== TASK OBJECTIVE ==
Using the article on U.S. home foreclosures and delinquencies, answer these questions.
1. What share of U.S. home loans was past due or in foreclosure at the beginning of the year?
2. Who is the mortgage group's chief economist?
3. Which four Sun Belt states accounted for 43 percent of the foreclosures started in the third quarter?

== PAGE EXTRACT ==

=====

Home foreclosures are likely to keep climbing through all of next year despite stabilizing housing prices in some areas, a major lender group said Thursday as it reported that the level of delinquencies and repossessed homes had jumped to a new record.

One in seven U.S. home loans was past due or in foreclosure as of Sept. 30, putting that quarterly delinquency measure at its highest level since 1972, when the Mortgage Bankers Association began reporting it. At the beginning of this year, one in 10 loans was past due or in foreclosure.

The continued surge in delinquencies suggests a recovery in the housing market could be stalled by the worsening job picture as well as by further fallout from the easy-money lending that prevailed during the boom years.

Signals about housing have been decidedly mixed. On the bright side, median home prices appear to have stabilized — for the time being, anyway — in hard hit areas of California such as the Inland Empire, and have begun to inch up again in San Diego and Orange counties and in San Francisco.

But recent negative indicators, in addition to rising foreclosures, include the home lender group's report Wednesday that applications for mortgages to buy homes have declined for six straight weeks despite interest rates below 5 percent on 30-year fixed-rate loans. Also Wednesday, the Commerce Department said the seasonally adjusted rate of housing starts fell more than 10 percent in October from the previous month.

Overall, 14.41 percent of all U.S. home loans were in foreclosure or at least 30 days past due at the end of the third quarter — one in seven, and up from 13.16 percent in the second quarter.

As it has for some time, the group's report on delinquencies blamed job losses, not tricky adjustable-rate loans, for causing most of the recent pain.

The mortgage group's chief economist, Jay Brinkmann, said he expected the delinquencies to keep rising until the unemployment rate tops out.

Normally, foreclosures would continue rising for two quarters past the peak in delinquencies, he said. However, given the extreme decline in home prices, Brinkmann predicted the foreclosure rate would rise for longer than usual past the peak in delinquencies.

Four Sun Belt states where the housing bubble inflated the most and exotic lending was most prevalent — California, Florida, Nevada and Arizona — accounted for 43 percent of the foreclosures started in the third quarter.

Prime loans — those made to the borrowers with the best credit — continued to make up a growing percentage of troubled mortgages. Such loans accounted for nearly 33 percent of new foreclosures last quarter, compared with 21 percent a year ago, when high-risk subprime loans made during the housing boom were the main reason for default.

=====

== INPUT DATA ==
Calculated properties

ordered In0.25Ga0.75Sb (space group R3m, No. 160), neutral missing gallium atom (VGa) (site 6 of 6), 48-atom cell, from the pure elements by SOGGA (remark: doubtful: it includes the strain energy of another functional's geometry) -> E_form 1.58 eV
Mg2VIn3S8 (space group R-3m, No. 166), neutral interstitial magnesium (Mg_i), 28-atom cell, from the pure elements by DFT-PBEsol -> E_form -1.20 eV
HfPd2Cu (space group P4/mmm, No. 123), neutral missing copper atom (VCu), 32-atom cell, from the pure elements by DFT-HSE06 (remark: doubtful: it includes the strain energy of another functional's geometry) -> E_form 0.87 eV
Au2Ag5Al (space group Pbam, No. 55), neutral missing gold atom (VAu), 32-atom cell, from the pure elements by DFT-PBEsol -> E_form 1.16 eV
Pd2AuSn (space group P4/mmm, No. 123), neutral palladium-on-tin antisite defect (PdSn), 32-atom cell, from the pure elements by DFT-r2SCAN -> E_form 0.19 eV
Nb4Ir3Rh (space group Pmmm, No. 47), neutral missing iridium atom (VIr) (next to 2 Ir, 8 Nb and 2 Rh), 32-atom cell, from the pure elements by r2SCAN+SOC (remark: doubtful: it includes the strain energy of another functional's geometry) -> E_form 3.30 eV
ZnO (space group Pbca, No. 61), neutral interstitial zinc (Zn_i), 32-atom cell, Zn-rich by rVV10 (remark: doubtful: it includes the strain energy of another functional's geometry) -> E_form 3.04 eV
SrYAgSe3 (space group C2/m), neutral Ar interstitial, 36-atom cell, from the pure elements by PET-MAD-S 1.6 (machine-learned potential) -> E_form 2.11 eV
ordered Cd0.5Zn0.5Se0.5Te0.5 (space group R3m, No. 160), neutral zinc-on-tellurium antisite defect (ZnTe), 28-atom cell, from the pure elements by DFT-PBEsol -> E_form 2.03 eV
Mg3Ag4Al (space group R-3m), neutral Al-on-Ag antisite (next to 6 Ag, 1 Al and 7 Mg), 32-atom cell, from the pure elements by optPBE-vdW (remark: doubtful: it includes the strain energy of another functional's geometry) -> E_form 0.76 eV
V11Ir (space group C2/m, No. 12), neutral missing vanadium atom (Va_V) (site 2 of 5), 24-atom cell, V-rich by SOGGA (remark: doubtful: it includes the strain energy of another functional's geometry) -> E_form 3.39 eV
BaCu2P2 (space group P4/nmm, No. 129), neutral missing phosphorus atom (VP) (4-fold site), 30-atom cell, from the pure elements by DFT-HSE06 (remark: doubtful: it includes the strain energy of another functional's geometry) -> E_form -0.03 eV
KNbO3 (space group Amm2), neutral O interstitial, 30-atom cell, from the pure elements by DFT-PBEsol -> E_form 1.46 eV
Hf3CrAl2C2 (space group P3m1, No. 156), neutral missing aluminum atom (VAl) (12-fold site), 32-atom cell, from the pure elements by r2SCAN+rVV10 -> E_form 3.10 eV
VPO5, neutral missing vanadium atom (Va_V) in a sheet, 28-atom cell, from the pure elements by DFT-r2SCAN -> E_form 13.41 eV
SnSi7C2 (space group Cm), neutral Li interstitial, 30-atom cell, from the pure elements by rMS-RPBEl (remark: doubtful: it includes the strain energy of another functional's geometry) -> E_form 0.43 eV
Mg2Au9Zn (space group P4/mmm, No. 123), neutral missing gold atom (VAu) (site 1 of 4), 24-atom cell, from the pure elements by DFT-r2SCAN -> E_form 0.32 eV
ScIn (space group P4/mmm, No. 123), neutral scandium-on-indium antisite defect (ScIn), 32-atom cell, Sc-rich by r2SCAN+rVV10 -> E_form -0.07 eV
KP2BiS6 (space group P2_1, No. 4), neutral missing phosphorus atom (VP) (site 2 of 2), 40-atom cell, from the pure elements by DFT-HSE06 -> E_form 2.50 eV
Cd7Se5Te2 (space group R3m, No. 160), neutral missing cadmium atom (VCd) (site 7 of 7), 42-atom cell, from the pure elements by SCAN+rVV10 (remark: doubtful: it includes the strain energy of another functional's geometry) -> E_form 3.31 eV
InNbO3, neutral indium-on-niobium antisite defect (InNb) in a sheet, 30-atom cell, from the pure elements by DFT-r2SCAN -> E_form 5.81 eV
Ga3Al2P4Sb (space group Imm2), neutral P-on-Ga antisite (site 1 of 3), 50-atom cell, from the pure elements by r2SCAN+rVV10 -> E_form 2.99 eV
MoVTe4 (space group P-3m1, No. 164), neutral missing tellurium atom (Va_Te) (site 2 of 4), 36-atom cell, from the pure elements by DFT-r2SCAN (remark: doubtful: it includes the strain energy of another functional's geometry) -> E_form 0.16 eV
Ti2AlO (space group P6_3/mmc, No. 194), neutral missing titanium atom (VTi), 32-atom cell, from the pure elements by SCAN+rVV10 (remark: doubtful: it includes the strain energy of another functional's geometry) -> E_form 2.15 eV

O5SSrZn [C2/c] was studied in HISS (remark: without LO-TO splitting), where its highest zone-center phonon equals 890 cm-1.
Within DFT-PBEsol, GeNb3C3Sn [Amm2] (remark: without LO-TO splitting) is found to have a highest zone-center phonon of 626 cm-1.
Ga5InSb6 [P3m1] was studied in DFT-r2SCAN (remark: without LO-TO splitting), where its highest zone-center phonon equals 221 cm-1.
GePb4Sn3 [Cm] was studied in DFT-r2SCAN (remark: without LO-TO splitting), where its highest zone-center phonon equals 185 cm-1.
AlB3GaN5 [R3m] was studied in SevenNet-l3i5 (machine-learned potential) (remark: without LO-TO splitting), where its highest zone-center phonon equals 1161 cm-1.
In2AlNAs2 [I-4m2] was studied in PET-OMat-S (machine-learned potential) (remark: without LO-TO splitting), where its highest zone-center phonon equals 405 cm-1.
As6GaIn5 [P31m] was studied in DFT-r2SCAN (remark: without LO-TO splitting), where its highest zone-center phonon equals 241 cm-1.
As2BiSc6Se3 [C2/m] was studied in DFT-PBEsol (remark: without LO-TO splitting), where its highest zone-center phonon equals 297 cm-1.
Within MACE-MPA-0 (machine-learned potential), Au4CaSrY2Zn4 [C2/m] (remark: without LO-TO splitting) is found to have a highest zone-center phonon of 161 cm-1.
Within SevenNet-l3i5 (machine-learned potential), In4Al2AsPSb4 [C2] (at 3 GPa) (remark: without LO-TO splitting) is found to have a highest zone-center phonon of 378 cm-1.
Fe3Si [Fm-3m] was studied in DFT-r2SCAN (remark: without LO-TO splitting), where its highest zone-center phonon equals 346 cm-1.
Mg2Se4TeZn3 [Imm2] (at 4 GPa) was studied in DFT-r2SCAN (remark: without LO-TO splitting), where its highest zone-center phonon equals 357 cm-1.
Co3TlAl2 [P4/mmm] (on the lattice of Co3GeAl2) was studied in DFT-PBEsol (remark: without LO-TO splitting), where its highest zone-center phonon equals 456 cm-1.
BeMg2Te5Zn2 [R3m] was studied in DFT-PBEsol (remark: without LO-TO splitting), where its highest zone-center phonon equals 469 cm-1.
Within DFT (LDA), AlBNAs [Pmm2] (remark: without LO-TO splitting) is found to have a highest zone-center phonon of 891 cm-1.
Within DFT-PBEsol, Cd4SbAsCl2 [I-4] (remark: without LO-TO splitting) is found to have a highest zone-center phonon of 231 cm-1.
In experiments on unstrained F5W (C2/m), the highest zone-centre phonon is 751 cm⁻¹ (powder, 295 K, ATR infrared spectroscopy). Within r2SCAN+rVV10, F5W [C2/c] ((001) biaxial strain, ε = +2.4%) (remark: without LO-TO splitting) is found to have a highest zone-center phonon of 727 cm-1.
Within DFT-r2SCAN, AlC2F4Lu3 [Cm] (remark: without LO-TO splitting) is found to have a highest zone-center phonon of 672 cm-1.
Cu2MoNi [P4/mmm] was studied in DFT-HSE06 (remark: doubtful: a missing or small moment may come from starting with too little spin, or none; without LO-TO splitting), where its highest zone-center phonon equals 244 cm-1.
Mo4Nb3Ru [P4/mmm] was studied in MACE-MPA-0 (machine-learned potential) (remark: without LO-TO splitting), where its highest zone-center phonon equals 247 cm-1.
Within DFT-PBEsol, chalcopyrite CdSb2Sn ((100) biaxial strain, ε = +1.2%) (remark: without LO-TO splitting) is found to have a highest zone-center phonon of 175 cm-1.
Within DFT-r2SCAN, InScSe3Zn [Cmcm] (remark: without LO-TO splitting) is found to have a highest zone-center phonon of 262 cm-1.
PtRb2Se2 [Immm] ((100) biaxial strain, ε = +1.2%) was studied in DFT-r2SCAN (remark: without LO-TO splitting), where its highest zone-center phonon equals 210 cm-1.
Within DFT-HSE06, Au2Ba2Sn [Immm] ((100) biaxial strain, ε = -1.5%) (remark: without LO-TO splitting) is found to have a highest zone-center phonon of 109 cm-1.
Within DFT-HSE06, MgPd2Pt [P4/mmm] ((001) biaxial strain, ε = -2%) (remark: without LO-TO splitting) is found to have a highest zone-center phonon of 264 cm-1.
Within DFT-PBEsol, Cd2Ni3W [P4/mmm] (remark: without LO-TO splitting) is found to have a highest zone-center phonon of 239 cm-1.
Within DFT-PBEsol, MgO2Zn [P-3m1] (uniaxial [0001] strain of +1%) (remark: without LO-TO splitting) is found to have a highest zone-center phonon of 643 cm-1.
V2AlC MAX phase [P63/mmc] (+3% uniaxial strain along [1-100]) was studied in DFT-HSE06 (remark: without LO-TO splitting), where its highest zone-center phonon equals 719 cm-1.
Within DFT-r2SCAN, hexagonal BaBr2 [P-62m] (uniaxial [1-100] strain of +1.5%) (remark: without LO-TO splitting) is found to have a highest zone-center phonon of 138 cm-1.
Within DFT-PBEsol, B4InN5 [Imm2] (at 1.5 GPa) (remark: without LO-TO splitting) is found to have a highest zone-center phonon of 1119 cm-1.
NiYZn4 [R3m] was studied in SevenNet-l3i5 (machine-learned potential) (remark: without LO-TO splitting), where its highest zone-center phonon equals 282 cm-1.
Cd3HgS2Te2 [P3m1] (+2% uniaxial deformation along [0001], cell otherwise fixed) was studied in DFT-PBEsol (remark: without LO-TO splitting), where its highest zone-center phonon equals 265 cm-1.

DFT results

Crystal	Space group	Case	Method	Remark	Result	experimental value
SrHBr	P4/nmm	tellurium substitutional on bromine, site fraction 1/16	HSE06+D3(BJ)	-	computed largest E$_{g}$ near the Fermi energy 2.833 eV; computed highest occupied to lowest unoccupied eigenvalue gap 1.313 eV; total spin moment per cell 1 μB; largest on-site spin moment 0.405 μB	-
MgZn$_{3}$S$_{3}$Te	P3m1	-	PBE0	-	computed largest E$_{g}$ near the Fermi energy 2.055 eV; computed highest occupied to lowest unoccupied eigenvalue gap 2.055 eV	-
Ga$_{4}$Al$_{2}$P$_{3}$As$_{3}$	P3m1	-	DFT (LDA)	-	computed largest E$_{g}$ near the Fermi energy 0.741 eV; computed highest occupied to lowest unoccupied eigenvalue gap 0.741 eV	-
WMoSe$_{2}$Te$_{2}$	P3m1	-	HSE06@PBE	-	computed largest E$_{g}$ near the Fermi energy 0.890 eV; computed highest occupied to lowest unoccupied eigenvalue gap 0.890 eV	-
NaLiNb$_{2}$Br$_{12}$	Pc	sulfur substitutional on bromine (site 4 of 12), site fraction 1/24	PBE+D3(BJ)	-	computed largest E$_{g}$ near the Fermi energy 1.040 eV; computed highest occupied to lowest unoccupied eigenvalue gap 0.345 eV	-
MgZn3O4	Pm-3m	neutral O vacancy (next to 6 Zn), 32-atom cell	HSE06@PBE	-	computed largest E$_{g}$ near the Fermi energy 2.490 eV; computed highest occupied to lowest unoccupied eigenvalue gap 2.490 eV	Mg0.25Zn0.75O (alloy, wurtzite, P63mc): band gap 3.8 eV (film, 300 K, optical absorption)
alpha-quartz SiO$_{2}$	-	neutral silicon vacancy, cell size N$_{atoms}$ = 27	DFT-PBE	-	computed largest E$_{g}$ near the Fermi energy 4.101 eV; computed highest occupied to lowest unoccupied eigenvalue gap 0.271 eV	undoped SiO2 (α-quartz, P3121): band gap 8.9 eV
BeZnS2	P3m1	neutral Be-on-S antisite (next to 3 Be and 1 Zn), under -3% of biaxial strain in the (0001) plane, 36-atom cell	DFT-HSE06	-	computed largest E$_{g}$ near the Fermi energy 0.925 eV; computed highest occupied to lowest unoccupied eigenvalue gap 0.679 eV; total spin moment per cell 2 μB; largest on-site spin moment 0.413 μB	-
GeSi$_{3}$O$_{8}$	Cmmm	silver substitutional on silicon (site 2 of 2), site fraction 1/6	DFT-PBE	doubtful	computed largest E$_{g}$ near the Fermi energy 1.933 eV	-
SiGe	P63mc	-	DFT-PBEsol	-	computed largest E$_{g}$ near the Fermi energy 0.265 eV; computed highest occupied to lowest unoccupied eigenvalue gap 0.265 eV	Si0.5Ge0.5 (alloy, amorphous): optical gap 1.43 eV (film, hydrogenated a-Si,Ge:H, about 50 at.% Ge, magnetron sputtered, Tauc plot)
CuCrS2	R3m	neutral S interstitial, 28-atom cell	PBEsol+U	-	computed largest E$_{g}$ near the Fermi energy 0.591 eV; computed highest occupied to lowest unoccupied eigenvalue gap 0.591 eV	CuCrS2 (R3m): band gap 0.83 eV (nanostructure, UV-vis-NIR absorption)
β-Si$_{3}$N$_{4}$	P6$_{3}$/m	carbon substitutional on nitrogen (site 2 of 2), site fraction 1/24	HSE06@PBE	-	computed largest E$_{g}$ near the Fermi energy 2.752 eV; computed highest occupied to lowest unoccupied eigenvalue gap 2.325 eV; total spin moment per cell 1 μB; largest on-site spin moment 0.226 μB	undoped Si3N4 (amorphous): band gap 5.0 eV (stoichiometric)
MgZnO$_{2}$	P3m1	neutral zinc vacancy (site 2 of 2), cell size N$_{atoms}$ = 32	HSEsol	-	computed largest E$_{g}$ near the Fermi energy 2.356 eV; computed highest occupied to lowest unoccupied eigenvalue gap 0.384 eV; total spin moment per cell 2 μB; largest on-site spin moment 0.474 μB	Mg0.5Zn0.5O (alloy): band gap 4.5 eV (film)
WMo$_{3}$Te$_{8}$	Imm2	neutral tellurium vacancy (site 4 of 4), cell size N$_{atoms}$ = 24	HSE03	doubtful: the step to a band edge, which was taken from another method's bands, may not hold here	computed largest E$_{g}$ near the Fermi energy 0.481 eV; computed highest occupied to lowest unoccupied eigenvalue gap 0.481 eV	-
CdCr$_{2}$Se$_{4}$	I4$_{1}$/amd	-	PBE0	-	computed largest E$_{g}$ near the Fermi energy 1.866 eV; computed highest occupied to lowest unoccupied eigenvalue gap 1.866 eV; largest on-site spin moment 3.233 μB	CdCr2Se4 (spinel, Fd-3m): band gap 1.3 eV (298 K, approximate)
tetragonal HfO$_{2}$	-	tin substitutional on hafnium, site fraction 1/8	SCAN	-	computed largest E$_{g}$ near the Fermi energy 4.641 eV; computed highest occupied to lowest unoccupied eigenvalue gap 4.641 eV	HfO2 (phase not stated): band gap 6.0 eV (gate oxide)
Sn3GeS4Se4	P-3m1	neutral Ge interstitial, 36-atom cell	DFT-HSE06	doubtful	computed largest E$_{g}$ near the Fermi energy 0.522 eV	-
Pt4SeS7	-	sheet	DFT-HSE06	-	computed largest E$_{g}$ near the Fermi energy 2.493 eV; computed highest occupied to lowest unoccupied eigenvalue gap 2.493 eV	-
CuPt-ordered InGaAs2	R3m	neutral In-on-Ga antisite, 28-atom cell	DFT-HSE06	-	computed largest E$_{g}$ near the Fermi energy 0.707 eV; computed highest occupied to lowest unoccupied eigenvalue gap 0.707 eV	undoped Ga0.5In0.5As (alloy, F-43m): band gap 0.75 eV
Sc$_{3}$GaAl$_{2}$N$_{6}$	P1	indium substitutional on aluminum (site 1 of 2), site fraction 1/4	r2SCAN0	-	computed largest E$_{g}$ near the Fermi energy 4.998 eV; computed highest occupied to lowest unoccupied eigenvalue gap 4.998 eV	-
ScAlN2	P4/mmm	neutral Al vacancy, 32-atom cell	DFT-PBEsol	-	computed largest E$_{g}$ near the Fermi energy 0.576 eV; computed highest occupied to lowest unoccupied eigenvalue gap 0.000 eV	-
SnGe$_{2}$Si$_{5}$	R3m	antimony substitutional on tin, site fraction 1/4	DFT (LDA)	-	computed largest E$_{g}$ near the Fermi energy 0.263 eV; computed highest occupied to lowest unoccupied eigenvalue gap 0.000 eV	-
K2TaSbO6	Fm-3m	Cl substituting for O, 1 in 24	r2SCAN+D3(BJ)	-	computed largest E$_{g}$ near the Fermi energy 2.469 eV; computed highest occupied to lowest unoccupied eigenvalue gap 0.000 eV	-
GeSi$_{5}$N$_{8}$	Pm	oxygen substitutional on nitrogen (site 5 of 8), site fraction 1/16	DFT-PBEsol	-	computed largest E$_{g}$ near the Fermi energy 3.459 eV; computed highest occupied to lowest unoccupied eigenvalue gap 0.000 eV	-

=====

== EXERCISE SOLUTION ==
1. One in 10 loans was past due or in foreclosure at the beginning of the year.
2. The mortgage group's chief economist is Jay Brinkmann.
3. The four states are California, Florida, Nevada and Arizona.